Sometimes I forget, when encountering a natural attraction here in my new Olympia home, that my reverence for such things has been long running. Like the salmon run. Just now I used the search window in my blog to see what I might have sketched, painted, written about the salmon run. And this post from July 2011 popped up. A mixed media Muse piece with a native woman kissing a fish and my words written in reverence:
The salmon always run, and we must welcome them as the sustenance for more than the body of woman. . .as the running fervor of a life worth living, even through and beyond the destruction of habitat, even through the unconscious living which lacks the vibrancy of a shimmery wet creature wriggling in your hands and burrowing into a space, not only in your stomach, but in the heart, where its beat and yours are joined in celebration. . .
And now that I live on the land where the peoples of the Salish Sea have worshiped the salmon for thousands of years, that feeling has grown.
On Wednesday this week some of us nature journalers met at Tumwater Falls to watch the salmon swimming and leaping upstream.
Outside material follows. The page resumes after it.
Relaxed structures from a DFT study of a Si dangling bond (backed by one Ge, one O and one Si) near the interface of HfO2/SiO2 on Si0.5Ge0.5(001) strained to Si

They can include metastable forms and reference structures, such as a clean host or a free molecule. Learned potentials proposed many of the starting structures, and made any amorphous part.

I’ve been trying to capture the drama with my phone camera, but wanted to tell the story in my sketchbook, on location.
I started on the opposite side of the viewing bridge from this point, where the fish were lining up on the river, resting up from the already tumultuous trip up the river from the ocean. Ahead were the big leaps that would take them to their spawning waters (or the hatchery tanks). They were barely visible underwater, dark undulating shapes, so I started my story there.
As they crossed under the bridge they largely disappeared in the foaming waters, except an occasional one would attempt the leap up the falls and the onlookers would gasp in delight and amazement. Above the falls it was easy to see the fish up close in the hatchery tanks where some had “bruises” from hurling themselves against rocks on their passionate journey!
In the annotated version here you see the fish ladder to the right of the falls where I presume most of the salmon were able to ascend the river successfully.
Many of the Chinook were already turning this golden color. See the wounds on the mouth of the one on the lower right side. Many of these salmon are quite large, around 50 pounds. If you have a lot of questions about this salmon migration and hatchery, I recommend this article to read.
This sketch was done at home from a picture I took from a different vantage point. It happens quickly, this sudden burst of energetic athleticism. I waited minutes, with breath held and finger on the button to capture this shot.
It never gets old, this adrenal rush and the moment when the fish slaps the water. You can feel it in your belly.